Wednesday, February 23, 2005

Small is the New Big

The Suns were the trendsetters. The Warriors followed suit. And now it looks like the Hawks are the latest. (You could even argue that by playing P.J. Brown at center when Jamaal Magloire went out, the Hornets were the second team to do it.) Yes, we soon might have a small ball craze sweeping the NBA, and I for one, couldn’t be happier. Who needs lumbering 7 footers clogging up the lane and doing nothing for fantasy owners? There are very few teams that offer five legit fantasy starters, but if this small ball craze takes hold, we might see more of it. All five Suns are obviously starters and they are all studs. If the lowly Warriors go with a Speedy Claxton/Derek Fisher/Jason Richardson/Mike Dunleavy/Troy Murphy lineup when Troy gets back, all five of them could be well worth using.
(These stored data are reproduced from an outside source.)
LDA run on YVOSe₂ (space group C2/m), at p = 5 GPa finished: calculated bandgap energy = 0.00 eV
PBEsol+DMFT run on Sc3NiCu2 (space group Cmmm) finished: largest persistent d-electron local moment in the paramagnet = 0.052 μ_B, largest unscreened (instantaneous) d-shell local moment = 1.017 μ_B, quasi-particle mass in units of the bare band mass = 1.053
r2SCAN0 run on ordered AlP₀.₅Sb₀.₅ (space group Pmc2₁) finished: calculated bandgap energy = 2.34 eV
HSE06 run on Ti₄CuAl₃ (space group P3m1) finished: volume per atom = 16.2 Å³ per atom
rev-vdW-DF2 run on ScAu2Sb (space group I4/mmm) (remark: doubtful: it includes the strain energy of another functional's geometry) finished: formation energy from the elements = -0.51 eV atom⁻¹
vdW-DF-cx run on ZnTl₂ (space group I4/mcm) (remark: without LO-TO splitting) finished: ω_max(Γ) = 200 cm⁻¹
PET-OMat-S (machine-learned potential) run on BaSn₂O₃ (space group C2/c) finished: lowest optical phonon frequency at Γ (imaginary shown as negative) = 27.02 cm⁻¹
MS2 run on K₃SbSe₃ (space group R3m) finished: volume per atom = 33.6 Å³ per atom [observed: K3SbSe3 (P213): volume = 33.51 Å³/atom (diffraction)]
| crystal | case | functional | remark | result |
|---|---|---|---|---|
| Si(100)-(2×1), with one H on each dimer atom | etch step (*Ge)(*Si)(*SiH)SiH + HCl(g) → (*Si)(*SiH)SiHCl + *GeH (HCl breaking the Si-Ge back bond; Ge in place of one of the site's Si neighbours), 1.18 nm² cell | rev-vdW-DF2//r2SCAN+rVV10 | not checked against measurements | reactant adsorption energy before reaction (negative means binding) -0.17 eV; product energy with respect to the separated reactants -0.04 eV |
| amorphous SiO2 surface bearing 4.1 OH groups per nm² | reaction O-SiH2(NEt2)* + H2O → O-SiH2(OH)* + HNEt2 (co-reactant's ligand exchange; following O-H* + SiH2(NEt2)2 → O-SiH2(NEt2)* + HNEt2; the grafted Si is bonded to one O of the surface), surface cell area 1.45 nm² | HSE06-D3(BJ)//r2SCAN+rVV10 | not checked against measurements; one patch of a glass that a learned potential made | reactant adsorption energy (negative if bound) -0.40 eV; reaction energy ΔE, separated reactants → separated products -0.22 eV |
| Si0.5Ge0.5(100)-(2×1) with its dimer atoms each bearing one F | etch step (*Si)2(*SiF)GeF + HF(g) → (*Si)(*SiF)GeF2 + *SiH (HF breaking the Ge-Si back bond), initial bond lengths at one Ge site: Ge–F 1.74 Å, Ge–Si 2.40, 2.41, 2.46 Å, cell area 1.22 nm² | r2SCAN+rVV10 | not checked against measurements; one random arrangement of the alloy | reactant adsorption energy before reaction (negative means binding) -0.58 eV; product energy with respect to the separated reactants -0.04 eV |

In3VO6 (indium vanadium oxide) [#206] was studied in r2SCAN+U, where its heat of formation equals -2.1 eV per atom.
YNiO3 [Pnma] was studied in PBEsol+DMFT at 600 K, paramagnetic, where its correlation-induced mass enhancement calculated with DMFT equals 2.83, its Sommerfeld constant per formula unit calculated within DMFT equals 13.4 mJ/(mol K²), its maximum DMFT instantaneous local moment √⟨m_z²⟩ equals 1.38 μB, its largest long-lived local moment of the paramagnet along a single axis from dynamical mean-field theory equals 0.65 μB and its paramagnetic DMFT band gap equals 0.0 eV.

Calculated properties

Formula  Symmetry  System  Method  Remark  λ  Electron MFP at 300 K [nm]
CaPdZn  Imma  -  r²SCAN  -  0.409  7.944
CMoN₂Ta₂  Pm  -  r²SCAN  -  0.190  16.50
Ir₇W  Fm-3m  -  r²SCAN  -  0.343  9.775
InMgRh₂  Fm-3m  at the lattice parameters of MgNi₂In  GGA-PBEsol  -  0.081  40.30
RuTa  Pnma  -  GGA-PBEsol  -  0.863  2.442
NbTi₃  Cmcm  -  r²SCAN  -  0.912  1.555
CoSiZn  P2₁/m  at the lattice parameters of CoAlSi  GGA-PBEsol  -  0.246  8.307
B₄Ta₃  Immm  -  GGA-PBEsol  -  0.339  12.17
MgNSr₃  Pm-3m  -  r²SCAN  -  0.222  8.128
NbW2CN2  Amm2  -  r²SCAN  -  0.579  5.359
CuMgRhZr  F-43m  -  r²SCAN  -  0.679  3.073
Mo₂W  Cmmm  -  r²SCAN  -  0.362  13.48
CaF2-type cobalt disilicide  -  under biaxial strain of +3% in the (110) plane, other dimensions fixed  r²SCAN  -  0.449  8.966
Cu₄MgSn  F-43m  -  r²SCAN  -  0.145  25.17
ordered Zr₀.₇₅Hf₀.₂₅N  Pmm2  -  r²SCAN  -  0.426  7.805
AgMg₂Pd  Fm-3m  -  r²SCAN  -  0.234  22.15
B₃Ta  C2/m  at the lattice parameters of VB₃  r²SCAN  -  0.156  41.65
N₄NbTaZr₂  Pmm2  -  r²SCAN  -  0.621  3.875
AlTa₇  Cmmm  at the lattice parameters of V₇Al  GGA-PBEsol  -  0.546  5.370
La₂P₄ScZr  P2/m  -  r²SCAN  -  0.214  12.83
IrPtSi₂  Pmn2₁  -  r²SCAN  -  0.320  10.14
MoTe₂ (molybdenum ditelluride)  Pnnm  -  GGA-PBEsol  doubtful  0.211  10.45
NbZrCN  Pmm2  -  r²SCAN  -  0.379  9.489
Al₃Ir  Cmcm  -  GGA-PBEsol  -  0.231  14.66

And even the Hawks, who make the Warriors look like … well, last year’s Warriors … might have close to give fantasy relevant players if they stay small. Antoine Walker and Al Harrington were obviously usable to begin with, and you know my feelings on dunking/blocking machine Josh Smith. But if small ball means Josh Childress keeps getting PT and gets a chance to work on his well-rounded (at least for fantasy purposes) game, all the better. So who are some other teams that might benefit from going small ball?

Dallas Mavericks
It wouldn’t have made sense a week ago, but now that Erick Dampier’s out, do the Mavs really want to run Alan Henderson out there? Don’t they just want to try and put up 120 points a game and see if their opponents can match them? It’s too bad that Jerry Stackhouse and Marquis Daniels are both banged up right now, because it would have been very tempting to give the idea a go with their full squad. Even so, a lineup of Devin Harris/Jason Terry/Michael Finley/Josh Howard/Dirk Nowitzki would score a whole lot of points. If Shawn Marion (6’7”, 228) can play the 4, why not Howard (6’7”, 210)?

New York Knicks
The Nazr Mohammed era is over. It was fun while it lasted (wasn’t it?), but, just like Mark Blount realized he was Mark Blount this year, Nazr realized he was Nazr. The Knicks have little reason to keep running him out there as long as he’s ineffective an injured. I’d love to see them go with a Stephon Marbury/Jamal Crawford/Trevor Ariza/Mike Sweetney/Kurt Thomas lineup, which isn’t really that bad in terms of size, as that frontline goes 6’8”, 6’8”, 6’9”. Tim Thomas, Penny Hardaway and Jerome Williams could work well in this scheme as reserves. What do the Knicks have to lose by doing this? They’re already as low as they’re going to get in the standings, why not try and do something fun?

Milwaukee Bucks
Both Dan Gadzuric and Zaza Pachulia have shown flashes, but both are terribly inconsistent. Toni Kukoc may be old, but he’s shown lately that he can still play if given the chance. How about running out a lineup of Mo Williams (although you know who I’d have in there)/Michael Redd/Desmond Mason/Keith Van Horn/Toni Kukoc? In Williams and Kukoc you have two great passers, in Redd and Van Horn you have two great shooters, and Mason is the athlete of the bunch. That’s a team that could score some points, and could bring Mike James off the bench along with some muscle (relatively speaking) in the form of Joe Smith and Gadzuric.

San Antonio Spurs
These are Rasho Nesterovic’s January numbers: 4.5/7.7/0.6 with 1.7 blocks, 43% shooting in 24.8 minutes. That’s ugly. Sure, the rebounds and blocks aren’t bad, but otherwise Rasho’s making Mark Blount look like … last year’s Mark Blount. Brent Barry is a deceptively tall 6’7”, while Manu Ginobili is no slouch himself at 6’6”. Fantasy players who know what Barry can offer would love to see a situation where he’s out there with Manu and Tony Parker. If they played those three with Tim Duncan and Bruce Bowen it would be an especially small lineup, with Duncan the only one over 6’7”. And it’s unlikely that the NBA’s best team will tinker with what has been working so well so far. But fantasy players can always hope.